She and Him
Verdict: Just because M. Ward produced it doesn't mean it sounds anything like his music.
Actress Zooey Deschanel enters a musical venture with notable singer/songwriter M. Ward as her producer/collaborator. Upon listening to this album, I was unaware of the surge of alt-country within the independent music scene, so when I heard twangy guitar and a sultry drawl surfacing in her vocals I was a bit confused. Volume One comes across as a stylized album intended to replicate the feel of Dolly Parton-eque country, although it also ping-pongs between a style that emulates sixties girl-pop groups and also the later music of Carpenters. It has everything you could ask for (and I'm sure you would) from chorus girls to handclaps to male/female vocal call-and-response. The album starts out with "Sentimental Heart," and although it is a definite contrast from the rest of the album, it segues into the next song perfectly. I think it's because of the simplicity of "Sentimental Heart" that I was confused when the album changed to something resembling a composite of warm country and sixties pop.
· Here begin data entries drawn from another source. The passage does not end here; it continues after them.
Si₀.₅₁Al₀.₄₉O₀.₈₇₇N₀.₅₈₅ glass was studied in ML-DFT-r2SCAN (remark: a learned potential made the glass), where its predicted band gap including tail states equals 3.42 eV.

Within ML-DFT-HSE06, Si₀.₆Y₀.₄O₀.₉N₀.₆ glass (remark: a learned potential made the glass) is found to have a predicted band gap including tail states of 4.35 eV.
1. PbSb2O2(PO4)2 (space group #1): ML-r2SCAN shear elastic modulus 29.6 GPa
2. CdSnTe2 (space group R-3m): ML-r2SCAN+rVV10 shear elastic modulus 23.4 GPa
3. Hf3CaPd (space group #31): ML-r2SCAN+rVV10 shear elastic modulus 35.9 GPa
4. U3Zr5N8 (space group #166): ML-r2SCAN+rVV10 shear elastic modulus 129 GPa
5. CaAgCoF6 (space group C2/c): ML-r2SCAN+U shear elastic modulus 15.6 GPa
6. Ti5Mn4Pt (space group #146): ML-r2SCAN shear elastic modulus 64 GPa
7. BaC2 (space group C2/c): ML-r2SCAN shear elastic modulus 11.8 GPa
8. sodium indate (NaInO2) (space group #166): ML-r2SCAN shear elastic modulus 62 GPa
9. BaCu(SnO3)2 (space group #2): ML-r2SCAN shear elastic modulus 38.2 GPa
10. Mn2AuSb6 (space group #14): ML-r2SCAN shear elastic modulus 32.0 GPa
11. Cd2SiTe2Se2 (space group #121): ML-r2SCAN shear elastic modulus 15.5 GPa
12. RhPd3Cu2 (space group #123): ML-r2SCAN shear elastic modulus 61 GPa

ML-r2SCAN with HSE06's shift predicts that melt-quenched amorphous PO$_x$N$_y$ (N/(N+O) = 0.76) (remark: a learned potential made the glass; this method failed a lab check) has an estimated E$_{Tauc}$ of 5.19 eV.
Formula  Space group  System  Method  Formation energy of a close antisite pair [eV]
Al2Ni6Pd  I4/mcm  single Al ↔ Ni site swap, charge: 0  ML-r2SCAN meta-GGA  0.47
Rb2PdO2  Immm  single Rb ↔ Pd site swap, charge: 0  ML-r2SCAN meta-GGA  3.38
Sr2P2S6  P21/c  P and S on each other's sites, charge: 0  ML-r2SCAN meta-GGA  4.33
MgMnTe2  I-42d  single Mn ↔ Mg site swap, charge: 0  ML-r2SCAN meta-GGA  0.30
Ba2SnO4  I4122  single Sn ↔ Ba site swap, charge: 0  ML-r2SCAN meta-GGA  4.52
Y2CrO6  P2/c  single Cr ↔ Y site swap, charge: 0  ML-r2SCAN meta-GGA  3.47
Na2TiP2  Ibam  Na and Ti on each other's sites, charge: 0  ML-r2SCAN+rVV10  2.12
W5Ga3  I4/mcm  single Ga ↔ W site swap, charge: 0  ML-r2SCAN meta-GGA  1.46
La6Re23Sb  Fm-3m  La and Re on each other's sites, charge: 0  ML-r2SCAN meta-GGA  4.04
NiSeO2  Pm  single Se ↔ Ni site swap, charge: 0  ML-r2SCAN+U  2.58
Ti2CBi  Pmmn  Bi and C on each other's sites, charge: 0  ML-r2SCAN meta-GGA  4.96
GaNbO2  P63/mmc  single Nb ↔ O site swap, charge: 0  ML-r2SCAN meta-GGA  8.55
Mg2CuAg2PdAu2  F-43m  single Mg ↔ Au site swap, charge: 0  ML-r2SCAN meta-GGA  0.34
Ca7Nb6O21  R-3  single Nb ↔ Ca site swap, charge: 0  ML-r2SCAN meta-GGA  2.07
LaMnCu2  P63/mmc  single Cu ↔ Mn site swap, charge: 0  ML-r2SCAN meta-GGA  0.07
IrAsS  P213  single Ir ↔ S site swap, charge: 0  ML-r2SCAN+rVV10  5.08
zinc-blende MgTe  -  single Te ↔ Mg site swap, charge: 0  ML-r2SCAN+rVV10  5.84
FeAlO3  C2/m  single Al ↔ Fe site swap, charge: 0  ML-r2SCAN meta-GGA  0.25
Y6P3TeS2  C2/m  single Te ↔ P site swap, charge: 0  ML-r2SCAN meta-GGA  0.56
Ir6Sn5Si2  P-62m  single Si ↔ Ir site swap, charge: 0  ML-r2SCAN meta-GGA  2.16
MgZrO3  R-3  single Mg ↔ Zr site swap, charge: 0  ML-r2SCAN+rVV10  1.15
Co3Mg2  Pnma  single Co ↔ Mg site swap, charge: 0  ML-r2SCAN meta-GGA  0.76
BiTaO4  P-1  single Bi ↔ Ta site swap, charge: 0  ML-r2SCAN meta-GGA  2.30
NbPdGe  Pnma  single Nb ↔ Pd site swap, charge: 0  ML-r2SCAN meta-GGA  1.25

# A fitted model's guesses for known or invented materials

ML-r2SCAN gives In5La4Y (P4/mmm) a 700–1350 nm absorption cross section per volume of a sphere in water in the small-particle limit of 4.0 μm²/μm³.

ML-r2SCAN gives BaPtSbO6 (P312) a ΔHf (incl. SOC) of -1.6 eV per atom.

ML-r2SCAN predicts that AlBa2Ga2 (C2/m) has a longitudinal acoustic velocity of 3.3 km/s.

ML-r2SCAN predicts that La4Zn5Al (I4mm) has a N(EF) of 0.7 per eV per atom.

ML-r2SCAN+U+rVV10 predicts that CuO5Ti2 (C2/m) has a max. atomic moment of 0.7 μ_B.

ML-r2SCAN gives NdAuSn (P63/mmc) an absorptive part of the interband relative permittivity at 1 eV of 36.

ML-r2SCAN+rVV10 predicts that a Ti2O (0001)/Cr (100) stack has a minimum distance across the interface d_min of 2.4 Å.

ML-r2SCAN shifted to the HSE06 gap gives As9Hg4Rb3Zn8 (R3c) a linear absorption coefficient (direct transitions, 589 nm) of 18 per μm.

ML-r2SCAN gives Al3CaLa2Pd4 (P-4m2) a R at λ = 633 nm of 59 %.

ML-r2SCAN+rVV10 predicts that C5H13N3O5 (P21) has a hole DOS mass mdh of 12 m₀.

ML-r2SCAN predicts that MgGa2ZrO6 (P-1) has a calculated density of 5.1 g/cc.

ML-r2SCAN predicts that a neutral missing Ag atom (VAg) in Ag2PdY (Cmcm) (in the silver-rich limit) has a change in net magnetic moment of 0.0 μ_B.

{"formula": "KNa3Ag2P2S6O2", "sg": "Pmn21, #31", "xc": "ML-r²SCAN", "electronic permittivity by r2SCAN": 3.79}
{"formula": "La3Zn", "sg": "Pnma, #62", "case": "(001) facet", "xc": "ML-r²SCAN", "surface energy [J/m2]": 0.82}
{"formula": "MgGeP2 (110)/InGaAs2 (001) [zincblende (100)] interface", "xc": "ML-r²SCAN+rVV10 with HSE06 band edges", "valence offset (film less substrate) [eV]": -0.77}
{"formula": "1L SnS/Ga (010) interface", "xc": "ML-r²SCAN+rVV10", "unrelaxed work of separation [J/m²]": 0.96}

The guitars wade in and out of most of the songs, and the lyrics stick to a strict sappy love song agenda, using phrases such as "if he burns you let him go," "don't try to woo me" and "you really got a hold on me." The song that is the best combination of sixties pop and seventies country is "I Was Made For You," the album's seventh track, as it has chorus girls, a heavy bass line supported by the poppy drum beat, and bouncy keys. The album closes with the song "Untitled" which is Zooey singing her own version of "Swing Lo, Sweet Chariot." I think this song best highlights her vocal abilities, as she more fully delves into lower vocal tones, which brings up the notch of her sex appeal more significantly than anything else in the album. M. Ward deserves props for producing a successful pop album, the type that constantly gets stuck in your head and you really want to dance to, so you almost can't help but like it. When listening comparatively to the production quality between his solo work and She and Him, it's similar to what M. Ward puts out on his own albums, with vocals pulled in front of everything else, but meshed well enough that it is totally cohesive. Despite not quite grasping the album the first time I listened to it, I ended up somewhat addicted to it, and, for lack of a better phrase, wanting more. Basically if you want to put Dolly Parton, Diana Ross and Karen Carpenter in a blender to listen to, She and Him is it.